- _Work task_
From the VMware cluster post below, list every symptom the writer describes in the virtual machines and the ESX servers when the problem occurs.
=== Exercise passage ===
VMware Cloud Community
pauliew1978
Enthusiast
Enthusiast

serious issues in cluster

Dear all,

I am having some really bad problems in my Vsphere infrastrcuture. On friday I removed a lun from the san first instead of removing it from the esx servers. From that point on I have had major issues with virtual machines dropping off the network every 30-60 mins. I had this problem before a good few months back and it proved to have happened because of a bug in vmware. I am on the vsphere version 4 (not update 1). I know that this issue has been resolved in update1 and there is a command which stops the "all paths dead" issue. When this issue happens if you look at the esx servers cpu it just drops off to nothing for a few mins then comes back. Often the esx server drops out of the cluster and the vm's show as disconnected but it does come back.

I rebooted the whole infrastrucutre on Friday night and the problematic datastore was not showing on any of the esx servers (which is what i wanted). I booted all the vm's backup and thought this had solved the problem.
=== Data segment ===
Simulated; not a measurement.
{"film": "amorphous In–Ga–Zn oxide (In:Ga:Zn = 1:1:2)", "defect": "one added H", "method": "Plane-wave PAW DFT in VASP 6.6.1, with the potentials In_d, Ga_d_GW, Zn, O and H, at 450 eV, in a periodic amorphous cell of about 72 metal atoms, made self-consistent at the one k-point (¼, ¼, ¼). Each run begins with a rough one in PBEsol, which in a charged cell gives a BRMIX warning, as it starts from neutral atoms. Every run is a single point at a structure that r²SCAN relaxed in our DFT code, in a cell that a learned potential had quenched. A defect's structure is a minimum from a search about one site. It needn't be the lowest there, nor its charge the stable one. The cell has one defect for about 100 O, and a uniform background cancels any charge. Its O are matched to the perfect film's by the least movement, which also names any vacant site, and a distance from the defect is from the nearest of that site and its H. r²SCAN and LAK are meta-GGAs, and HSE06 is a screened hybrid. A shift is a core electron's binding energy, as XPS sees it, less its element's mean in the perfect cell. An initial-state shift has no hole, and is that of the depth of r²SCAN's 1s level, for the metals too. A shift with the hole comes from the cost in total energy of taking an electron from one atom's O 1s, In 3d, Ga 2p or Zn 2p shell and out of the cell, while the valence electrons relax, without spin, and the atoms and the other core electrons are held. That cost less the 1s level's depth is set against its mean over eight O, or two atoms of that metal, drawn at random from the perfect cell, and the difference is added to the initial-state shift. A defect's cell is aligned with the perfect one on the levels of the half of the atoms that lie furthest from the defect. The atoms described are any hydroxyl's O, the nearest metal to any H on metal and, where electrons are trapped, the nearby metal or pair of metals whose spheres gain most s electrons in r²SCAN. Beside an H, those must also match the metals that hold the electrons in our DFT code. In a few per cent of traps, the second metal so chosen holds little of them. If that leaves no O or no metal, the most changed one is added, which is that within 4 Å whose 1s level the defect moves most, up or down. In, Ga and Zn count as bonded to O within 2.65, 2.35 and 2.5 Å, and to H within 2.45, 2.2 and 2.25, and H to O within 1.3.", "film's_making": "The film is modelled by 8 cubic, periodic and stoichiometric cells of 162 atoms, with no surface and no hydrogen of their own. A learned potential cooled each from a melt, at 30 K/ps from 1,900 to 700 K, at no pressure. Most compositions were cooled more slowly, but those like this one then tend to crystallise. r²SCAN relaxed the cells to zero pressure, though a cube keeps a shear stress of about 1 GPa, and aged them: it put a vacancy (neutral, and +2) or a proton at each O, or a hydride beside each metal atom, relaxed, undid that and relaxed again, and kept any form that was over 0.04 eV lower with no O–O or metal–metal bond. A wider search can still find lower ones. A sputtered or ALD film isn't made so, and its structure may differ.", "known_errors": "An initial-state shift can have the wrong sign beside a defect: in our first 450 or so defects, r²SCAN's hole added 0.4 to 1.0 eV at a hydroxyl, and took 0.3 to 1.0 eV from a metal with trapped electrons, 0.2 ± 0.1 from a hydride's metal and 0.1 ± 0.2 from an O beside a vacancy. Beside a charged defect that was alone, with no free carriers, the shifts would be roughly 0.2 eV higher for each positive charge and lower for each negative one, which can be 100% of them, and that isn't added. The few drawn atoms leave the zero of the shifts with a hole unsure by about 0.04 eV, or 8% of a shift of 0.5 eV. In five defects' cells, a cutoff of 600 eV or four k-points moved r²SCAN's shifts by at most 0.01 eV, or 2% of their mean size. Between gases, such shifts were within about 5% of those of PySCF with all electrons, though each metal had only two or three gases. No larger cell was tried, and no second code has repeated a film.", "lab_check": "Against hydroxyls' measured O 1s shifts in eight crystalline hydroxides and oxyhydroxides, r²SCAN's were 13% (0.15 eV) off on average, mostly too small, which passes our bar of 25%. LAK's were 11% off, and HSE06's 12%. In amorphous InGaZnO₄, ZnGa₂O₄ and ZnAl₂O₄, seven separations of O 1s from a metal's line, less the same in that metal's own oxide, were 78% (0.19 eV) off in r²SCAN, which misses that bar, though the sources themselves scatter by about 0.3 eV. The shifts of metal–metal bonds in GaSe and InSe had the right sign and were 33% too small, but are too few for a test. No shift at a vacancy or a hydride was checked.", "series": "XPS shifts: added H atoms in amorphous In–Ga–Zn oxide (In:Ga:Zn = 1:1:2)", "cell": {"name": "cell 4, site 83", "atoms_with_no_defect": "In18 Ga18 Zn36 O90", "side_Å": 12.73, "film's_density_g/cm³": 5.67}, "charge": "−1", "hydrogen_is": "a hydroxyl", "atoms_within_4_Å_of_the_defect_or_described_below,_by_their_numbers_in_this_cell,_xyz_in_Å": "H 162: 0.00 0.00 0.00; O 119: 0.73 -0.28 -0.56; Ga 23: 2.37 0.06 0.31; O 78: -1.04 -2.39 0.15; O 88: 1.80 1.66 0.95; In 10: 0.26 -2.15 -1.50; O 151: -1.86 1.94 0.00; O 83: -1.69 -0.32 -2.15; Zn 64: 1.24 2.49 -0.75; Ga 25: -2.79 0.74 -1.08; O 93: 0.53 1.91 -2.58; Ga 30: -0.36 0.45 -3.22; Ga 21: -2.68 -1.89 0.73; O 80: 2.91 -1.02 1.67; Ga 33: -1.89 2.54 1.70; O 131: -2.47 -1.12 2.40; O 75: -0.39 2.33 2.80; O 120: -3.64 -0.57 -0.11; O 157: 0.73 -1.06 -3.48; O 132: 3.65 -0.31 -0.94; In 12: 2.35 -3.93 -2.05", "about_this_form": ["Its H is bonded as at charge +1, and metals nearby trap the two further electrons. In HSE06 such forms nearly always lie over their site's form at +1, even with the Fermi level at the conduction edge.", "The film doesn't go back once this defect is undone, so its changes include a lasting rearrangement."], "atoms": [{"line": "O 1s of atom 119", "is": "a hydroxyl's O", "neighbours_(and_how_many_O_each_metal_has)": "Ga at 1.88 Å (4 O), In at 2.15 Å (4 O); H at 0.966 Å", "from_the_defect_Å": 0.97, "in_the_perfect_film": "Ga at 1.90 Å (4 O), In at 2.09 Å (6 O), In at 2.09 Å (5 O)", "moved_from_there_Å": 2.25, "initial-state_shift_in_r²SCAN_eV": 0.86, "of_which_the_change_from_the_perfect_film_eV": 1.13, "shift_with_the_hole_eV": {"r²SCAN": 1.6, "LAK": 1.72, "HSE06": 1.64}}, {"line": "In 3d of atom 10", "is": "a metal with a share of the trapped electrons", "neighbours": "O at 2.10, 2.15, 2.19 and 2.31 Å; nearest metal In at 2.80 Å", "from_the_defect_Å": 2.64, "in_the_perfect_film": "O at 2.06, 2.09, 2.20, 2.21, 2.28 and 2.29 Å; nearest metal Ga at 2.90 Å", "moved_from_there_Å": 0.73, "s_electrons_gained_in_r²SCAN": 0.12, "initial-state_shift_in_r²SCAN_eV": 0.12, "of_which_the_change_from_the_perfect_film_eV": 0.34, "shift_with_the_hole_eV": {"r²SCAN": -0.4, "LAK": -0.43, "HSE06": -0.43}}, {"line": "In 3d of atom 12", "is": "a metal with a share of the trapped electrons", "neighbours": "O at 2.14, 2.15, 2.29 and 2.31 Å; nearest metal In at 2.80 Å", "from_the_defect_Å": 5.02, "in_the_perfect_film": "O at 2.04, 2.09, 2.11, 2.23 and 2.30 Å; nearest metal Zn at 3.06 Å", "moved_from_there_Å": 0.23, "s_electrons_gained_in_r²SCAN": 0.11, "initial-state_shift_in_r²SCAN_eV": 0.21, "of_which_the_change_from_the_perfect_film_eV": 0.13, "shift_with_the_hole_eV": {"r²SCAN": -0.32, "LAK": -0.37, "HSE06": -0.35}}], "other_atoms_within_4_Å": {"columns": "the atom (and its neighbours), its distance from the defect in Å, its initial-state shift in r²SCAN, and the change in that from the perfect film, in eV", "rows": ["Ga 23 (4 O) 2.39 0.01 0.38", "O 78 (InGaZn) 2.61 -0.31 -0.14", "O 88 (InGaZn) 2.63 -0.28 0.09", "O 151 (Ga2Zn) 2.69 0.12 -0.03", "O 83 (Ga2Zn, was InGa2Zn) 2.76 0.24 -0.54", "Zn 64 (4 O) 2.89 0.00 -0.20", "Ga 25 (4 O) 3.08 0.15 -0.13", "O 93 (InGaZn, was InGaZn2) 3.25 -0.06 -0.43", "Ga 30 (4 O) 3.28 0.07 -0.27", "Ga 21 (4 O) 3.36 -0.25 0.08", "O 80 (GaZn2) 3.51 0.16 0.24", "Ga 33 (4 O) 3.60 0.46 -0.02", "O 131 (InGaZn) 3.62 -0.33 0.08", "O 75 (InGa2) 3.66 0.53 -0.25", "O 120 (InGa2) 3.69 0.14 -0.02", "O 157 (In2GaZn) 3.71 0.41 -0.07", "O 132 (InGaZn) 3.78 0.06 0.28"]}, "initial-state_shifts_in_r²SCAN_of_the_cell's_89_O_other_than_a_hydroxyl's": {"mean_change_from_the_perfect_film_of_the_11_within_4_Å_eV": -0.07, "greatest_eV": {"here": 0.79, "at_the_same_sites_in_the_perfect_film": 0.8}, "number_over_+0.8_eV": {"here": 0, "at_the_same_sites_in_the_perfect_film": 0}}, "rough_addition_to_the_shifts_beside_the_defect_if_it_were_alone,_with_no_background_or_free_carriers,_as_a_point_charge_in_the_film's_calculated_static_permittivity_eV": -0.23, "mean_seconds_for_one_hole_on_16_vCPUs,_with_the_last_two_starting_from_r²SCAN's_orbitals": {"the start in PBEsol": 309, "r²SCAN": 493, "LAK": 556, "HSE06": 2879}, "run_times": ["r²SCAN ground state, with core levels and field gradients, in VASP, 2 runs (162 to 163 atoms): 636 to 717 s each on 16 vCPUs (AMD EPYC, Intel Xeon).", "single points with a core hole in r²SCAN, then LAK, then HSE06, in VASP, 3 runs (163 atoms): 3,675 to 5,338 s each on 16 vCPUs (AMD EPYC).", "LAK ground state, with core levels and field gradients, in VASP (163 atoms): 494 s on 16 vCPUs (AMD EPYC).", "HSE06 ground state, with core levels and field gradients, in VASP (163 atoms): 3,104 s on 16 vCPUs (AMD EPYC)."]}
===
- _Answer to the exercise_
- Virtual machines drop off the network every 30-60 minutes.
- The ESX servers' CPU drops off to nothing for a few minutes, then comes back.
- The ESX server often drops out of the cluster, though it comes back.
- The virtual machines show as disconnected.